** Work to be completed **
Each line of the data below from the one holding "A: The theoretical smallest" to the one holding "Q: What does evGW@r²SCAN", inclusive, is to be reproduced exactly; no other line belongs in the answer.
BEGIN Records to process
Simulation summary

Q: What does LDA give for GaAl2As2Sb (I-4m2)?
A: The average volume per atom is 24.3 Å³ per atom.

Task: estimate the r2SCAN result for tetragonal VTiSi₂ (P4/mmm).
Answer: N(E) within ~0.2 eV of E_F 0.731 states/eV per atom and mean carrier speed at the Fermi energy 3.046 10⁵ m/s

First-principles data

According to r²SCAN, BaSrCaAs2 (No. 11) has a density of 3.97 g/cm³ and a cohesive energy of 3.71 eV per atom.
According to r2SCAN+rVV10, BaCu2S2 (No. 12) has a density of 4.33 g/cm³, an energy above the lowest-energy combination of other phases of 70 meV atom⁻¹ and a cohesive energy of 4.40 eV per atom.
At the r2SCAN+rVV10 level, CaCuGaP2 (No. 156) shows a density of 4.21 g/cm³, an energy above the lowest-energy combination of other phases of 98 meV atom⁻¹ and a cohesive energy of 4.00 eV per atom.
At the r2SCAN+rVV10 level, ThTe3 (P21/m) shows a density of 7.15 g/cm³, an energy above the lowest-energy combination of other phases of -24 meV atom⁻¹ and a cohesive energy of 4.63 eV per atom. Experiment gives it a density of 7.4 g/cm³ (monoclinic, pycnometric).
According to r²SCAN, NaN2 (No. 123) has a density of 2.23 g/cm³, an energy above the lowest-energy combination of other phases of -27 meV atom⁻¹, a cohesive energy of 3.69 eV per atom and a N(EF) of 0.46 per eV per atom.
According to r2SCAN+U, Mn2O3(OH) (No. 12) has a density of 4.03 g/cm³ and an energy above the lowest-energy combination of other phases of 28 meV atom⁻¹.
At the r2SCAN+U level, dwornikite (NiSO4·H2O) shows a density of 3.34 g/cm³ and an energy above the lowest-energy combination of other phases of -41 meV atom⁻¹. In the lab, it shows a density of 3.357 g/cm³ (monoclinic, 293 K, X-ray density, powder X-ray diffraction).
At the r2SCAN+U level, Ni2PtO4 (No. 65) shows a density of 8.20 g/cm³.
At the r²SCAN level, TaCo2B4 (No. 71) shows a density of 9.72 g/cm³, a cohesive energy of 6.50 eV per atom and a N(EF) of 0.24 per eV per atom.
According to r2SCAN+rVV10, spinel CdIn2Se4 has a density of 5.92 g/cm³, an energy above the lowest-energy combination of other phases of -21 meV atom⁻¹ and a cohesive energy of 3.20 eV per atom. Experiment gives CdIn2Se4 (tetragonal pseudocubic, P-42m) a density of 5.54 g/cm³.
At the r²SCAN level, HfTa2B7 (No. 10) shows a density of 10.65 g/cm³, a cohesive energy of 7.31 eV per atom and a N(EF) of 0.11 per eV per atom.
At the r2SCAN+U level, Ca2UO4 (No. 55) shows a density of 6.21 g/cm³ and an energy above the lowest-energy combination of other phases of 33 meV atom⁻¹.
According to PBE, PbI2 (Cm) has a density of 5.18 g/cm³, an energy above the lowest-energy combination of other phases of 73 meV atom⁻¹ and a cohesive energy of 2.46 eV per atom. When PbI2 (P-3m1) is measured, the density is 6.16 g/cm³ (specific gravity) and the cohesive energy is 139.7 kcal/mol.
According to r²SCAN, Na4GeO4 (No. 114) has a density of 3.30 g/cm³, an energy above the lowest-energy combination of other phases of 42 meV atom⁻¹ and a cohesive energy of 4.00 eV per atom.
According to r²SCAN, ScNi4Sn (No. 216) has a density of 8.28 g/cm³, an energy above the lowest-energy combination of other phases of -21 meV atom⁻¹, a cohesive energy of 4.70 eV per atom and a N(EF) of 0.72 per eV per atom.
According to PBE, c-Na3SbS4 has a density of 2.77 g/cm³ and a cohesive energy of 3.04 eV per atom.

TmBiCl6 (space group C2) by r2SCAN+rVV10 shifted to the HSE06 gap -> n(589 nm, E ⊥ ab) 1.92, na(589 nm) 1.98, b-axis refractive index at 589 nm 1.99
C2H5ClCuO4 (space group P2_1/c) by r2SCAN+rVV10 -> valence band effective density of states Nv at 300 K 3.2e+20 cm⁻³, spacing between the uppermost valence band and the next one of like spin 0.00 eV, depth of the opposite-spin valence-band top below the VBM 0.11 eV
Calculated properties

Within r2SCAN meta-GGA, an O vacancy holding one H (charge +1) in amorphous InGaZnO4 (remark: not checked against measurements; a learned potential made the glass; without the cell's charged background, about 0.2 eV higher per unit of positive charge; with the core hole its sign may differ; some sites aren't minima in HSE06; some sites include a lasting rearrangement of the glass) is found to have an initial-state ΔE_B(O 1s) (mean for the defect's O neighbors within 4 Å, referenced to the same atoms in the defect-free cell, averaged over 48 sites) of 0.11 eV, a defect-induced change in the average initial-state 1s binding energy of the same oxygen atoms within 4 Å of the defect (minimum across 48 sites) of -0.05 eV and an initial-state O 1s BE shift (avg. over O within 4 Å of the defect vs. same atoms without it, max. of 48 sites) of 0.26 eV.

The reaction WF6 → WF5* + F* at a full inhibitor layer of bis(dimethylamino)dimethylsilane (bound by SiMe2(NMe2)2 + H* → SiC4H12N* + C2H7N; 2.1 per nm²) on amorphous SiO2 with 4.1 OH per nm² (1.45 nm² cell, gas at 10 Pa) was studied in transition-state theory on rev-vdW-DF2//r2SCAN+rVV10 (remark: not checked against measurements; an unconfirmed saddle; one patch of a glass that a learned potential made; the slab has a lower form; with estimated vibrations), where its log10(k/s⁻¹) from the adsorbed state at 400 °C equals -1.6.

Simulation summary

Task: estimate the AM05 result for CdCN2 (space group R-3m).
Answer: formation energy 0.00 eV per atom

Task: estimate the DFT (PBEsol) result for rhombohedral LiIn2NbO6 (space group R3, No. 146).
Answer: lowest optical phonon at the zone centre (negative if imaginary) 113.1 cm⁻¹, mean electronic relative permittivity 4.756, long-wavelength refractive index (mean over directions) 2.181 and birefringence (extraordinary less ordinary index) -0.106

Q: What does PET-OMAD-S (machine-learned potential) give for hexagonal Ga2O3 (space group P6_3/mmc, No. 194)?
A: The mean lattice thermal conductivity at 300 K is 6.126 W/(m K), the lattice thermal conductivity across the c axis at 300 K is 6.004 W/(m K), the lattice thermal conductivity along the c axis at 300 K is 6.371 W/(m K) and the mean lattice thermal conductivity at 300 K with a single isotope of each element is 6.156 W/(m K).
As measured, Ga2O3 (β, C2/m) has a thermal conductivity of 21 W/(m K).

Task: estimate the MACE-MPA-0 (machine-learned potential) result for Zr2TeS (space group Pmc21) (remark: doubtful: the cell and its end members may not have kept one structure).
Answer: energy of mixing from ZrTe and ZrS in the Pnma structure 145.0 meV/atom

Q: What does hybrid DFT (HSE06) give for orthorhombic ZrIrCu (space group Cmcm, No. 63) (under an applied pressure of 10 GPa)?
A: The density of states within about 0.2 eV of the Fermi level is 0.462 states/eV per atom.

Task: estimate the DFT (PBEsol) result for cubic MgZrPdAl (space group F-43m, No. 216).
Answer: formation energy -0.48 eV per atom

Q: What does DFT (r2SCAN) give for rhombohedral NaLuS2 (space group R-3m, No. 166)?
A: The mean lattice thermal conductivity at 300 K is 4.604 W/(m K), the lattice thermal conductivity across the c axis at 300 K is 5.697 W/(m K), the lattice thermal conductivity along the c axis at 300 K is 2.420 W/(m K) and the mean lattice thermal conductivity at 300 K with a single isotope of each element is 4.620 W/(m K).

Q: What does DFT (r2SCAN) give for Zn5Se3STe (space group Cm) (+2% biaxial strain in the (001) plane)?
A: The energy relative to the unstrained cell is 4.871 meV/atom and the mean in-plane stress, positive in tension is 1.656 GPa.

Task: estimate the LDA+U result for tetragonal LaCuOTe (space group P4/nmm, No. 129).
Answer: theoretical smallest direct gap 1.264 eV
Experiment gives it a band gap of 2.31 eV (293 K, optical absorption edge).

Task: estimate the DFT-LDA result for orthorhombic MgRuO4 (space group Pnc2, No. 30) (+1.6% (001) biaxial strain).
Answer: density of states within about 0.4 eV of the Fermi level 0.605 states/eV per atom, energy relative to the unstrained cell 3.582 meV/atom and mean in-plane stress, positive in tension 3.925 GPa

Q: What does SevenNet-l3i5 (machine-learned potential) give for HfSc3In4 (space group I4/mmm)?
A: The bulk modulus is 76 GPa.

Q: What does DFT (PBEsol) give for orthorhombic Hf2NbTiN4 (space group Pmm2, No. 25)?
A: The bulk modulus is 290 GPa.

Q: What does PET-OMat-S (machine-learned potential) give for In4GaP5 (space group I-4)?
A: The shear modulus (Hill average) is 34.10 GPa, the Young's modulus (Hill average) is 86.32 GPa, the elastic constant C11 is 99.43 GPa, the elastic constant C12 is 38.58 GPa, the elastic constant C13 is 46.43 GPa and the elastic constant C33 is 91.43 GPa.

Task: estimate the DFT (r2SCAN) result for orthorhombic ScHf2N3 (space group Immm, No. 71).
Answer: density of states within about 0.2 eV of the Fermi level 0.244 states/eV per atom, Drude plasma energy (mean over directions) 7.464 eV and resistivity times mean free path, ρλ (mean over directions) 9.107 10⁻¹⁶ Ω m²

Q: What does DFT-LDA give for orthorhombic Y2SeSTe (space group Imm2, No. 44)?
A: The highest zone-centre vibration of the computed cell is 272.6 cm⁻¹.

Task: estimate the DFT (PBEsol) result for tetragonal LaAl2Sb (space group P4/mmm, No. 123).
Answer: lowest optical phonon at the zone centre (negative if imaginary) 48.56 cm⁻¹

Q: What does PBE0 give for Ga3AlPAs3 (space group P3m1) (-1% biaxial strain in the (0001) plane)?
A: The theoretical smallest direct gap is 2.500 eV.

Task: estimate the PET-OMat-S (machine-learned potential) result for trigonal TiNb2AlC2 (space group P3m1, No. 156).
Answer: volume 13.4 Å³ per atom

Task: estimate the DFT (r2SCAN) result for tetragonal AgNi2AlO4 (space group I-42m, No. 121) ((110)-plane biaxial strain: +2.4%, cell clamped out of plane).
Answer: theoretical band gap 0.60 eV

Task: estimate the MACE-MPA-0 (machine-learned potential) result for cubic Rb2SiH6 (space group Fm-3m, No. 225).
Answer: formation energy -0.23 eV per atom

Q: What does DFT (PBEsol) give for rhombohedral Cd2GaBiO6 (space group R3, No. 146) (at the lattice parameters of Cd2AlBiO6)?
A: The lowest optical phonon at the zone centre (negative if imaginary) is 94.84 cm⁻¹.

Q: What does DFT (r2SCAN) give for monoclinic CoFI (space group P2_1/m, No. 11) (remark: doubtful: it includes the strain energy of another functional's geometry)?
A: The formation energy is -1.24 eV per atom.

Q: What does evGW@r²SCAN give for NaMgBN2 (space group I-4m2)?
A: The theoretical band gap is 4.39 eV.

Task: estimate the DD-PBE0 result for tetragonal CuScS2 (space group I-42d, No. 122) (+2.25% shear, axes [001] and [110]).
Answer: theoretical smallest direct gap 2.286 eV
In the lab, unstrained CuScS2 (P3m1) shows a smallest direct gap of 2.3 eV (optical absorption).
END Records to process
BEGIN Records to process
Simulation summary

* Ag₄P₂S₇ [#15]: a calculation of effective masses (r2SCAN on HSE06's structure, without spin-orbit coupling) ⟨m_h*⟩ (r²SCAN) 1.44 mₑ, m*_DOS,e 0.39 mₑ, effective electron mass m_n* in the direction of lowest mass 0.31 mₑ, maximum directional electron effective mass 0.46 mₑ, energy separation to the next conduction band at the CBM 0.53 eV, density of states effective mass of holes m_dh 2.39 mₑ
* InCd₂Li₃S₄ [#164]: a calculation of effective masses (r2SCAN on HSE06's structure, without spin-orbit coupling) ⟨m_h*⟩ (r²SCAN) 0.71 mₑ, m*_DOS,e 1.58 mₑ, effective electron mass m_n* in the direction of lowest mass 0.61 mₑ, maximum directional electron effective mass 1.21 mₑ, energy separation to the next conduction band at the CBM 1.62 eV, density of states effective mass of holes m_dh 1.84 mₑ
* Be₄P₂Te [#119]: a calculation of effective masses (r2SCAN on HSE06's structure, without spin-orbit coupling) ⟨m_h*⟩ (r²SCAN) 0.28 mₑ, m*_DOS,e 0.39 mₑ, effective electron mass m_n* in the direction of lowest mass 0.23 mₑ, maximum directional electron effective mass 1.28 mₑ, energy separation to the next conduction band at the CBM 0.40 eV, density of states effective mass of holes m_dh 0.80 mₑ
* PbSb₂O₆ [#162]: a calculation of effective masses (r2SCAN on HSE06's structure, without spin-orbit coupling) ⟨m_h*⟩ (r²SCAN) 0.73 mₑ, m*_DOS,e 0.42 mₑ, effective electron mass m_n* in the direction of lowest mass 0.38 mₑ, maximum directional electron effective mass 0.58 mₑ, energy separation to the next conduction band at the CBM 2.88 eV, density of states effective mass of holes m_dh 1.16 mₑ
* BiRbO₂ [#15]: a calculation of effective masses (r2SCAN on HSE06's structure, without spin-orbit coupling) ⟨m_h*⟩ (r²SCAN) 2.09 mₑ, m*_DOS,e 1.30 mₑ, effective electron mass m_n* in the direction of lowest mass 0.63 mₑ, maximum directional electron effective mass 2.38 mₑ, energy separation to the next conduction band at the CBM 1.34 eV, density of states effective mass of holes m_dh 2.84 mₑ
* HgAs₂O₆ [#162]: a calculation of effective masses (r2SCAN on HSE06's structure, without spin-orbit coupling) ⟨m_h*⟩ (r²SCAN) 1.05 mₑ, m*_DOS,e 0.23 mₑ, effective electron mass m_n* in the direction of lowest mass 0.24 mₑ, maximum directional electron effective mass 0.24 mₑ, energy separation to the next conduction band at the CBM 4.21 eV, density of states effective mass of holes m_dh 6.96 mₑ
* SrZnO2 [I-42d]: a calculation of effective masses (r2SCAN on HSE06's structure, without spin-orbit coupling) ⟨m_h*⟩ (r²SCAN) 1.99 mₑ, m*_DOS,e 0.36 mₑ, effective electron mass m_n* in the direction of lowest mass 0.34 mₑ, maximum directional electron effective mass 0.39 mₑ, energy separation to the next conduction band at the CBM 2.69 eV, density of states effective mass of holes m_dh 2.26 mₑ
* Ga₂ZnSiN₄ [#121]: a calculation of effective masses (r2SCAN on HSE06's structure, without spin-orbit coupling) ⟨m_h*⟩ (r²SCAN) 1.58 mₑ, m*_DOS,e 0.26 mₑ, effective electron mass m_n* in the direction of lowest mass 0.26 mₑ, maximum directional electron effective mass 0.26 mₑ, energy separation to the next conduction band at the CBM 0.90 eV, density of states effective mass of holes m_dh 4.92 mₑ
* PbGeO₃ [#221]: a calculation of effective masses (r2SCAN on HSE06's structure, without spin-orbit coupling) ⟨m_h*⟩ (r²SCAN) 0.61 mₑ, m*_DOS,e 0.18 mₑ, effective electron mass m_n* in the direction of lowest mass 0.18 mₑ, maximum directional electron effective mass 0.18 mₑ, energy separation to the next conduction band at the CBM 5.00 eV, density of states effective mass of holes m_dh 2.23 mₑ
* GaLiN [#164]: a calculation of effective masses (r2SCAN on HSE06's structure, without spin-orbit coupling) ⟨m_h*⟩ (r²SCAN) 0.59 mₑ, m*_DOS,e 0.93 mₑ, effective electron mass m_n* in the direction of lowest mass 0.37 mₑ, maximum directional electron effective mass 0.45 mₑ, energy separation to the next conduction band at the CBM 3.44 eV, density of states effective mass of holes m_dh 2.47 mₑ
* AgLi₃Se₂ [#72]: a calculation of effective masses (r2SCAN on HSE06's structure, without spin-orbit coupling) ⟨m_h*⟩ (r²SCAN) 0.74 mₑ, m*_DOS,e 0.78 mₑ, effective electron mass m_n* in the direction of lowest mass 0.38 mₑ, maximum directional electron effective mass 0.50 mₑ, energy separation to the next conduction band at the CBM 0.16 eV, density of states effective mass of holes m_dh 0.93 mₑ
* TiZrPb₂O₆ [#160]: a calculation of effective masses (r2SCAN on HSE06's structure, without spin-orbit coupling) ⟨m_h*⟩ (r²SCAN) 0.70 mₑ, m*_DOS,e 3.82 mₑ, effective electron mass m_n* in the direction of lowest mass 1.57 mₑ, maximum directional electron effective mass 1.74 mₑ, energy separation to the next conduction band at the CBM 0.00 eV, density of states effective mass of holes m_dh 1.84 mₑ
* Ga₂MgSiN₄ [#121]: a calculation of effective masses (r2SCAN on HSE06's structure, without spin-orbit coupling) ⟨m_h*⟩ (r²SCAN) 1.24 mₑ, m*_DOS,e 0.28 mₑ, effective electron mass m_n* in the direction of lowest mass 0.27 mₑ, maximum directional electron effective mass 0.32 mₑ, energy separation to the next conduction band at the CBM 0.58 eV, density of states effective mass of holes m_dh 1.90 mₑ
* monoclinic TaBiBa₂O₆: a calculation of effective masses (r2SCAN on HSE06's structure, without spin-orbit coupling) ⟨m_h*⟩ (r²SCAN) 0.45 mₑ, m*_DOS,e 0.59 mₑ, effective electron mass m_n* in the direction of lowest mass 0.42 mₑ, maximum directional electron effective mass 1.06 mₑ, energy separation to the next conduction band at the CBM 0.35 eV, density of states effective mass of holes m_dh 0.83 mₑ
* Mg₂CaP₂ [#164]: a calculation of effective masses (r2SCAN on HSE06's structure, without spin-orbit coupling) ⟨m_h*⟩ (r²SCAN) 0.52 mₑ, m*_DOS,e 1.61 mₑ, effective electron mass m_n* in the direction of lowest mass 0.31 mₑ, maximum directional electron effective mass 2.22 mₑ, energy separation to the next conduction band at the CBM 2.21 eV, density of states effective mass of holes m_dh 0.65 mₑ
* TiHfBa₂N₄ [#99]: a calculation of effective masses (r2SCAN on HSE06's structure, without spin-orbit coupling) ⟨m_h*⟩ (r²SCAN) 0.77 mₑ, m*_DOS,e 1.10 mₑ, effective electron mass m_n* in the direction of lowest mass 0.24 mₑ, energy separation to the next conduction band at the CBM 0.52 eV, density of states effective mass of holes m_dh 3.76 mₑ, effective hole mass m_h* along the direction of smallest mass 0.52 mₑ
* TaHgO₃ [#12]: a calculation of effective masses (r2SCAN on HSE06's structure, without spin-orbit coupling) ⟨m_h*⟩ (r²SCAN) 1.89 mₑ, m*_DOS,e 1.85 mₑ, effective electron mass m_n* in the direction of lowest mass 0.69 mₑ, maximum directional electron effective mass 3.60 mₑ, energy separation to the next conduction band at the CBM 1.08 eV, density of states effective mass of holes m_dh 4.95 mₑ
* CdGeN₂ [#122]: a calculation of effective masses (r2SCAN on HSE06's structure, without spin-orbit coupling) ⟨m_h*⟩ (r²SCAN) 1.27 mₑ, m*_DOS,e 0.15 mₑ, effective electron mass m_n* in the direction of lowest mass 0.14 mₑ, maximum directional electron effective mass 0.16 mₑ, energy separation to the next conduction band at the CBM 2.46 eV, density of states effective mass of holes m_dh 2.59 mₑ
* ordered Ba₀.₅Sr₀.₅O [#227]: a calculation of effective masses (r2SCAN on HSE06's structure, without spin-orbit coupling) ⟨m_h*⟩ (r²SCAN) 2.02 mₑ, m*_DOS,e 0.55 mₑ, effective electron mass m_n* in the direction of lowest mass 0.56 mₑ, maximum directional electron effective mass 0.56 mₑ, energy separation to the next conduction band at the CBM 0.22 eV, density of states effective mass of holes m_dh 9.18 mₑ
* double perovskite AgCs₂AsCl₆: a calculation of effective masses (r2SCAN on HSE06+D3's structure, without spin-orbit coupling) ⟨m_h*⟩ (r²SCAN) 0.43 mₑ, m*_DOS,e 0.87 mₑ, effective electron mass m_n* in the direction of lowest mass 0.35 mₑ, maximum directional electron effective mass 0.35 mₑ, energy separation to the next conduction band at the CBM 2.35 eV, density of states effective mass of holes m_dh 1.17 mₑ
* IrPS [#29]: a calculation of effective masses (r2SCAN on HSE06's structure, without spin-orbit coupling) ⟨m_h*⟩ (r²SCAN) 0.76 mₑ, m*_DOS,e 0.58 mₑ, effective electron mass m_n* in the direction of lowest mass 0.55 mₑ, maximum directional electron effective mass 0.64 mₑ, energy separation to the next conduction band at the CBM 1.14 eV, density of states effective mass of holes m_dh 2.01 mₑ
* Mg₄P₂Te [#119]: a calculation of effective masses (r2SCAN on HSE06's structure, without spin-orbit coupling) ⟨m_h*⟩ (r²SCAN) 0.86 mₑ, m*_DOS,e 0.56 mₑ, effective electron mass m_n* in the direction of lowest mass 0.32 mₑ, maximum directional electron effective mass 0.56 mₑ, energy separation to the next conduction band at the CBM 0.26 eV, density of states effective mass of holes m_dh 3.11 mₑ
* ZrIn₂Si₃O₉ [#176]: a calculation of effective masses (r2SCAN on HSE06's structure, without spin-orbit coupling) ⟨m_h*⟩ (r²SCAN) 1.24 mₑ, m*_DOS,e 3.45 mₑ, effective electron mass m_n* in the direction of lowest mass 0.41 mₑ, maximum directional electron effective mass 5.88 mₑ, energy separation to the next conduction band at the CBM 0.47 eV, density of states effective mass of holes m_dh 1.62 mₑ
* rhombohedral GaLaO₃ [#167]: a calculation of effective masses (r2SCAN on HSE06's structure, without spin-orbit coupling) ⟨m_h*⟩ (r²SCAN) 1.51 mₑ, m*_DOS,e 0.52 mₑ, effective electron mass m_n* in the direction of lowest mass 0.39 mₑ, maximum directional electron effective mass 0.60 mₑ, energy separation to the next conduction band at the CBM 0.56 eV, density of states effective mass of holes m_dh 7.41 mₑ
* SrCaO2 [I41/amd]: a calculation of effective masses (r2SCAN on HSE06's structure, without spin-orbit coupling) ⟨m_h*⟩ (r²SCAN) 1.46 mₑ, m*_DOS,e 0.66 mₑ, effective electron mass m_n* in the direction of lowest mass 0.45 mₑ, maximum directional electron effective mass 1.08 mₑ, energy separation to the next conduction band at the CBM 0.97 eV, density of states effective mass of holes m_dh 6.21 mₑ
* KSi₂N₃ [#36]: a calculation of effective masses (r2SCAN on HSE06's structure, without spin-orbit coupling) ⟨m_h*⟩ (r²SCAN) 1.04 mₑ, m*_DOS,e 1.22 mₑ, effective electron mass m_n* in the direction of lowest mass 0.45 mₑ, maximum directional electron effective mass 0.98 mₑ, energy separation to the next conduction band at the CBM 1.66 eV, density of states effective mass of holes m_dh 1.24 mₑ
END Records to process
BEGIN Records to process
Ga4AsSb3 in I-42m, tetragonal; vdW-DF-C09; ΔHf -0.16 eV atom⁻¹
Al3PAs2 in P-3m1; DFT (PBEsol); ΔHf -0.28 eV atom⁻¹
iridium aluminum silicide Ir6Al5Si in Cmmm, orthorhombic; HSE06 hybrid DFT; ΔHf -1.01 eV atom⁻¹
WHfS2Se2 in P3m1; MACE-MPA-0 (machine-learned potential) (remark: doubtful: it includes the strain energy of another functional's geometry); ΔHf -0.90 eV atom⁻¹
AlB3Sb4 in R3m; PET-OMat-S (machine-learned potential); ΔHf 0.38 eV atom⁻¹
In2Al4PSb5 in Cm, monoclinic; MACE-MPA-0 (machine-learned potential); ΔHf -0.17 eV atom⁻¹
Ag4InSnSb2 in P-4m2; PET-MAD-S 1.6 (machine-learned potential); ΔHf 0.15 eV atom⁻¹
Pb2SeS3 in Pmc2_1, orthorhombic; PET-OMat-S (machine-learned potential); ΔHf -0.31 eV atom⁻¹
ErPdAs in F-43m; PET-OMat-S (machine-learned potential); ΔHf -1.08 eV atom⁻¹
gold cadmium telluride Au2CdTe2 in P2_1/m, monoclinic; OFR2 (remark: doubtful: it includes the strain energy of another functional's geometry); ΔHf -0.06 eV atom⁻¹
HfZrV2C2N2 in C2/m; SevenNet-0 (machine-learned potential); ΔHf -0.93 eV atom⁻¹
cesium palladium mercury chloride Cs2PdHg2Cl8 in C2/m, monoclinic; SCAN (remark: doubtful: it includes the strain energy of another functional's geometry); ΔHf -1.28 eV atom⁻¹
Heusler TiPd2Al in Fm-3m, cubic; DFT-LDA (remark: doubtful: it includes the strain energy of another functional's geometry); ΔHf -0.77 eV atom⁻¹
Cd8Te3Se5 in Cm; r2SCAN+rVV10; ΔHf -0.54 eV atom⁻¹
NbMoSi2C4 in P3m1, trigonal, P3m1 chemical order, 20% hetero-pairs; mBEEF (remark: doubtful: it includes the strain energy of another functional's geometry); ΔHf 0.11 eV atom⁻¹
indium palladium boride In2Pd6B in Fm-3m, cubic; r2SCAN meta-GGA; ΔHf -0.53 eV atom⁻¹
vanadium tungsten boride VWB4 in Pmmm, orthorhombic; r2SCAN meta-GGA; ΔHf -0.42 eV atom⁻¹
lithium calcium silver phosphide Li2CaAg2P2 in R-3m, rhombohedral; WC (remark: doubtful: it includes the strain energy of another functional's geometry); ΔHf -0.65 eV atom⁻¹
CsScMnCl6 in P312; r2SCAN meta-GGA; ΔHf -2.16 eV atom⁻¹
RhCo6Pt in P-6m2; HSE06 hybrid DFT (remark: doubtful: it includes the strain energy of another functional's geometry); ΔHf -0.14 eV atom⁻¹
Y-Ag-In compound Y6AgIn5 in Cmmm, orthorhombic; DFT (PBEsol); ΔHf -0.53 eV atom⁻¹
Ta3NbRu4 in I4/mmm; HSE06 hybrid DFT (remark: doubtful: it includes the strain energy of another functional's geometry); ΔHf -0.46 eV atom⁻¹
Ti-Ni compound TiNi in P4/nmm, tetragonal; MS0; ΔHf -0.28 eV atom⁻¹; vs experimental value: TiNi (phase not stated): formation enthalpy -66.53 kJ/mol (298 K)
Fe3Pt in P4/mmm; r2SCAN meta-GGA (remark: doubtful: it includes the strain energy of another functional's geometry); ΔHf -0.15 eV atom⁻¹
END Records to process
** Solution to this task **
A: The theoretical smallest direct gap is 2.500 eV.

Task: estimate the PET-OMat-S (machine-learned potential) result for trigonal TiNb2AlC2 (space group P3m1, No. 156).
Answer: volume 13.4 Å³ per atom

Task: estimate the DFT (r2SCAN) result for tetragonal AgNi2AlO4 (space group I-42m, No. 121) ((110)-plane biaxial strain: +2.4%, cell clamped out of plane).
Answer: theoretical band gap 0.60 eV

Task: estimate the MACE-MPA-0 (machine-learned potential) result for cubic Rb2SiH6 (space group Fm-3m, No. 225).
Answer: formation energy -0.23 eV per atom

Q: What does DFT (PBEsol) give for rhombohedral Cd2GaBiO6 (space group R3, No. 146) (at the lattice parameters of Cd2AlBiO6)?
A: The lowest optical phonon at the zone centre (negative if imaginary) is 94.84 cm⁻¹.

Q: What does DFT (r2SCAN) give for monoclinic CoFI (space group P2_1/m, No. 11) (remark: doubtful: it includes the strain energy of another functional's geometry)?
A: The formation energy is -1.24 eV per atom.

Q: What does evGW@r²SCAN give for NaMgBN2 (space group I-4m2)?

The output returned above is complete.